As Sean tells it, the big move started out innocently enough. He continued to work in the floral business and Alejandra, employed in the same industry, was able to work from home a few days a week and commute to Chicago the rest. With plenty of land surrounding their farmhouse, Sean decided to put in a small pasture and purchased three cows for the sole purpose of raising them to feed his own family. Soon friends and other family members back in Chicago began placing orders, and, as demand grew, he realized there was quite a market for locally raised beef. To fill the increasing orders, Sean purchased a few more cows and added a couple chickens to the mix – delivering farm fresh eggs hand washed by Alejandra at their kitchen sink. Because many of their customers were from the Chicago area and didn’t have enough freezer space to store half or a quarter of a cow, Sean searched for a butcher who would package the meat into smaller orders. In addition, the butcher had to be USDA certified because legally the product couldn’t cross the state line without being processed in a USDA facility.
The Finns have also started the process to become a certified organic farm; a procedure that involves a lengthy application and site visits by state officials. To have a certified organic pasture, the land must be chemical free for three years. Of the 14 acres of land they own, six of the acres are currently used as pasture and they are continually taking down more timber to create more pasture. They also lease additional land from Buchanan residents to raise the beef to meet growing demand. There are 17 heads of cattle currently in their home pasture, another three in neighboring pastures, and 12 in Indiana, for a grand total of 32 cows. Sean’s goal is to eventually have his own breeding stock of 30 cows producing 30 calves. With help from his boys and his neighbor, Ron, they move the cattle from one side of the pasture to the other whenever the grass supply gets low.
Sean will tell you that he never intended to quit his day job and become a farmer, that it was a natural progression that just sort of “happened.” In fact, he knew very little about farming when he decided to buy that first cow. The ranch is a prime example of “learning by doing” and he credits many fellow farmers and friends he’s met along the way, either at the co-op or local farm supply stores, for helping him figure it all out.

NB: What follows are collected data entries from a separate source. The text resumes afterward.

Crystal record: Ba2TiMoS6 (P-3m1)

This crystal was modelled from Ba2TiVS6 (P-3m1; itself made from BaTiS3 by substitution) by replacing V by Mo.

How was it computed?
PBEsol: plane-wave DFT (VASP), gave the structure
MACE-MPA-0: machine-learned potential, relaxed for itself
r2SCAN: meta-GGA DFT (VASP), at the PBEsol geometry

Computing times, on virtual CPUs of a shared server
Method | k-points | One run
PBEsol (VASP) | 5×5×5 | 4.4 min on 2 CPUs
r2SCAN (VASP) | 5×5×5 | 7 min on 4 CPUs
MACE-MPA-0 | n/a | under 1 s on 1 CPU
One run is the wall time to compute the 10-atom cell from scratch, at fixed geometry with those k-points, plus any analysis of its bands, orbitals and charges, which differs between methods.

The density of states is a broadened average over interpolated bands, and can be 20% or more from the value at the Fermi level itself. The formation energy's elemental references include the S8 molecule. The spins were started parallel, and another order may lie lower.

Where are the atoms?
The crystal is trigonal (P-3m1). Its primitive cell in extended XYZ format, in Å:
10
Lattice="6.704 0 0 -3.352 5.8058 0 0 0 5.5928" pbc="T T T"
S 4.991 0.989 4.205
S 1.639 4.817 1.388
S 0 1.978 1.388
S 3.352 3.828 4.205
S -1.639 4.817 1.388
S 1.713 0.989 4.205
Ti 0 0 2.796
Mo 0 0 0
Ba 0 3.871 4.218
Ba 3.352 1.935 1.375

What is known of its stability?
At 0 K, MACE-MPA-0 finds it unstable, with imaginary vibration at the zone centre (down to 61i cm⁻¹).

What does the calculation predict?
Formation energy (eV/atom): PBEsol gives −1.484, MACE-MPA-0 gives −1.423
Spin moment per atom (μB): PBEsol gives 0.03, r2SCAN gives 0.08
Volume per atom (Å³): PBEsol gives 21.77, MACE-MPA-0 gives 23.15
Density of states at E_F (states/eV per atom): PBEsol gives 0.44, r2SCAN gives 0.37

It has no band gap in PBEsol, and the states at the Fermi level are mainly Mo d and S p.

Computed properties of Mg3Al3Cd (Cm)

Mg3Al3Cd was derived from Mg3Al4 (C2/m; itself made from Al by substitution) by replacing 25% of the Al by Cd in an ordered pattern.

How was it computed?
LDA: plane-wave DFT, gave the structure
PET-OMat-S: machine-learned potential, relaxed for itself

Computing times, on virtual CPUs of a shared Intel Xeon (Granite Rapids) server
Method | k-points | One run
LDA | 13×13×4 | 4.2 min on 1 CPU
PET-OMat-S | n/a | under 1 s on 1 CPU
One run is the wall time to compute the 7-atom cell from scratch, at fixed geometry with those k-points, plus any analysis of its bands, orbitals and charges, which differs between methods.

The density of states is a broadened average over interpolated bands, and can be 20% or more from the value at the Fermi level itself.

Where are the atoms?
Monoclinic, Cm (No. 8), with a = 9.644 Å, b = 2.981 Å, c = 9.133 Å, β = 94.5°
Mg 2a (0.572, 0, 0.294), 2a (0.427, 0, 0.711), 2a (0.001, 0, 0.998)
Cd 2a (0.289, 0, 0.148)
Al 2a (0.857, 0, 0.438), 2a (0.145, 0, 0.569), 2a (0.709, 0, 0.843)

What does the calculation predict?
Property | LDA | PET-OMat-S
Formation energy (eV/atom) | 0.008 | 0.022
Volume per atom (Å³) | 18.70 | 19.88
Bulk modulus (GPa) | n/a | 47
Density of states within 0.4 eV of E_F (states/eV per atom) | 0.37 | n/a

It has no band gap in LDA.

What is known of its stability?
At 0 K, PET-OMat-S finds no imaginary vibration in a supercell of 28 atoms. Its LDA energy of mixing from Mg3Al4 and Mg3Cd4 in the C2/m structure is +12 meV/atom.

BiNiPbO5 (C2/m)

The starting structure is that of PbBiVO5 (C2/m), with V replaced by Ni.

VASP relaxed the atoms and the lattice in PBE+U, with PBE PAW potentials (O, Ni_pv, Pb_d, Bi), a 520 eV cutoff, Gaussian smearing of 0.05 eV, U = 6.2 eV on Ni d and 5×5×3 k-points along the computed cell's own vectors. r2SCAN was run once at that geometry, with no U, from the same starting spins. The spins are collinear and spin–orbit coupling is left out, so no moment has an orbital part. An atom's moment is the part within a sphere round it, so the atoms' moments needn't add up to the cell's. In a test, such moments on V to Ni lay typically 0.2 to 0.4 μB from measured ordered moments. In a test, a search of spin orders like the one below ended with antiparallel spins for three in four known antiferromagnets, and with parallel ones for seven in eight ferromagnets.

Computing times, on virtual CPUs of a shared Intel Xeon server
Method | k-points | Work | Runs | Total CPU time
PBE+U (VASP) | 5×5×3 | 1 cell of 16 atoms, relaxed | 10 | 4.7 h
r2SCAN (VASP) | 5×5×3 | 1 cell of 16 atoms, fixed geometry | 1 | 47 min
A total includes any relaxation, mostly from another method's geometry, and further runs for band edges, spin states, other properties or references, whose cells and meshes can differ.

A machine-learned potential finds that the relaxed structure, once disturbed, distorts and gains about 67 meV per atom or more. The atoms moved far, or the cell changed much in shape, as it relaxed. So its bonds may not be those of the starting structure. In a metal, r2SCAN tends to overstate moments. The PBE+U formation energy is against the pure elements, each relaxed by the same method but with no U on Ni. It includes the fitted corrections of Wang et al. (2021) that the Materials Project uses: −0.687 eV for each O and −2.541 eV for each Ni. In a test on known compounds, such values lay typically 0.05 eV per atom from measured enthalpies, and over 0.18 in one case of ten. It doesn't show whether the crystal is stable against other compounds.

The crystal is monoclinic (C2/m). Its 16-atom cell in fractional coordinates:
a, b, c = 6.426, 6.426, 6.845 Å; α, β, γ = 95.84°, 95.84°, 53.49°
O 0.2625 0.7375 0
O 0.7375 0.2625 0
O 0.3818 0.3818 0.5474
O 0.6182 0.6182 0.4526
O 0.9636 0.4262 0.8095
O 0.5738 0.0364 0.1905
O 0.1092 0.1092 0.3524
O 0.8908 0.8908 0.6476
O 0.4262 0.9636 0.8095
O 0.0364 0.5738 0.1905
Ni 0.7889 0.7889 0.4087
Ni 0.2111 0.2111 0.5913
Pb 0.844 0.844 0.9316
Pb 0.156 0.156 0.0684
Bi 0.547 0.547 0.7463
Bi 0.453 0.453 0.2537

Spin moments in μB, in the same order of atoms:
PBE+U: −0.04 −0.04 −0.01 −0.01 0.00 0.00 0.05 0.05 0.00 0.00 1.78 1.78 0.00 0.00 −0.01 −0.01
r2SCAN: −0.03 −0.03 0.07 0.07 0.06 0.06 0.16 0.16 0.06 0.06 1.68 1.68 −0.01 −0.01 0.00 0.00

Net spin moment of the 16-atom cell: PBE+U gives 3.62 μB, r2SCAN gives 4.16 μB
Formation energy: PBE+U gives −1.164 eV/atom
Volume: PBE+U gives 14.11 Å³ per atom

In PBE+U the state given has parallel spins, and no gap or one of under 0.1 eV. Its spins started with sizes of 3 μB on Ni. The crystal was first relaxed from a start with parallel spins, and one other pattern of signs was then tried at that geometry. The first state is the one given. The other had antiparallel spins that cancel, and lay 5 meV per atom of Ni above it. So small a difference leaves the true order open. The relaxation kept the symmetry of the atoms and their starting spins. Any distortions of under 0.02 Å were then averaged out. r2SCAN reached another spin state than PBE+U did.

Crystal record: La3YSn4 (Cm)

La3YSn4 was derived from LaSn (Cmcm) by replacing 25% of the La by Y in an ordered pattern.

Method
Our DFT code relaxed the cell in r2SCAN, with our DFT code's soft PAW datasets, plane waves to 500 eV, Gaussian smearing of 0.1 eV. A copy was also relaxed with PBEsol (our DFT code) and the machine-learned potential MACE-MPA-0.

Computing times, on virtual CPUs of a shared AMD EPYC server
Method | k-points | One run
r2SCAN (our DFT code) | 6×6×6 | 3.2 min on 1 CPU
PBEsol (our DFT code) | 6×6×6 | 2.2 min on 1 CPU
r2SCAN+SOC (our DFT code) | 6×6×6 | 3.1 min on 4 CPUs
MACE-MPA-0 | n/a | under 1 s on 1 CPU
One run is the wall time to compute the 8-atom cell from scratch, at fixed geometry with those k-points, plus any analysis of its bands, orbitals and charges, which differs between methods.

The density of states is a broadened average over interpolated bands, and can be 20% or more from the value at the Fermi level itself.

Structure
The crystal is monoclinic, Cm (No. 8), with a = 9.513 Å, b = 8.824 Å, c = 6.397 Å, β = 111.9°. Its sites are Sn 2a (0.672, 0, 0.185), 2a (0.164, 0, 0.165), 4b (0.081, 0.252, 0.823); Y 2a (0.810, 0, 0.735); La 2a (0.305, 0, 0.724), 4b (0.443, 0.249, 0.273).

Properties
Property | r2SCAN | PBEsol | MACE-MPA-0
Formation energy (eV/atom) | −0.893 | −0.829 | −0.794
Volume per atom (Å³) | 31.14 | 29.90 | 31.18
Bulk modulus (GPa) | 61 | 64 | 54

He grew up in the city, but made frequent trips to visit his grandparents in northern Wisconsin where he spent a lot of time playing outside and fell in love with the great outdoors. As a teenager, he picked up hunting as a hobby and joined his brother on hunting trips to central Illinois to visit college friends who lived and farmed in the area. The love for the outdoors is what drew him to Coveney road in Buchanan; in this land he spotted the opportunity to spend his days in the wide-open spaces of the countryside. He laughed as he remembered that when they bought the house, he thought he would, “maybe buy a couple of chickens and a cow or two.” That simple plan has grown into a fully functioning farm with plans for expansion, and the city boy from the South Side of Chicago now spends his days moving cattle and repairing fences—and he wouldn’t trade it for the world.
The family has folded right into the fabric of their newly adopted hometown and many friendships with other Buchanan families were formed through summer nights spent at the ballpark and winter days watching floor hockey at the high school gym. Such is life in a small town, where community sports are the central attraction and connections are formed when cheering for the hometown team.
The Finn Family’s passion for this new lifestyle is evident in every aspect of the ranch. The free-range chickens happily roam over the rolling hills, their vibrant feathers adding a touch of color to the otherwise green landscape. Their clucks combine with the crow of the rooster and the quacks of the ducks to provide a continuous barnyard symphony. The fence lines that run the length of the property are well maintained and the cows they house are bright-eyed and muscular. It is clearly a labor of love and a sight to behold. When asked what he enjoys the most about trading in his business suits for flannel shirts, Sean responded that he loves the daily work involved in maintaining the farm and getting to spend his workdays in the fresh air. I can’t say I blame him. Judging by the view from their back deck, it’s hard to imagine how the concrete jungle could ever compare with the tree lined paradise of Coveney Road.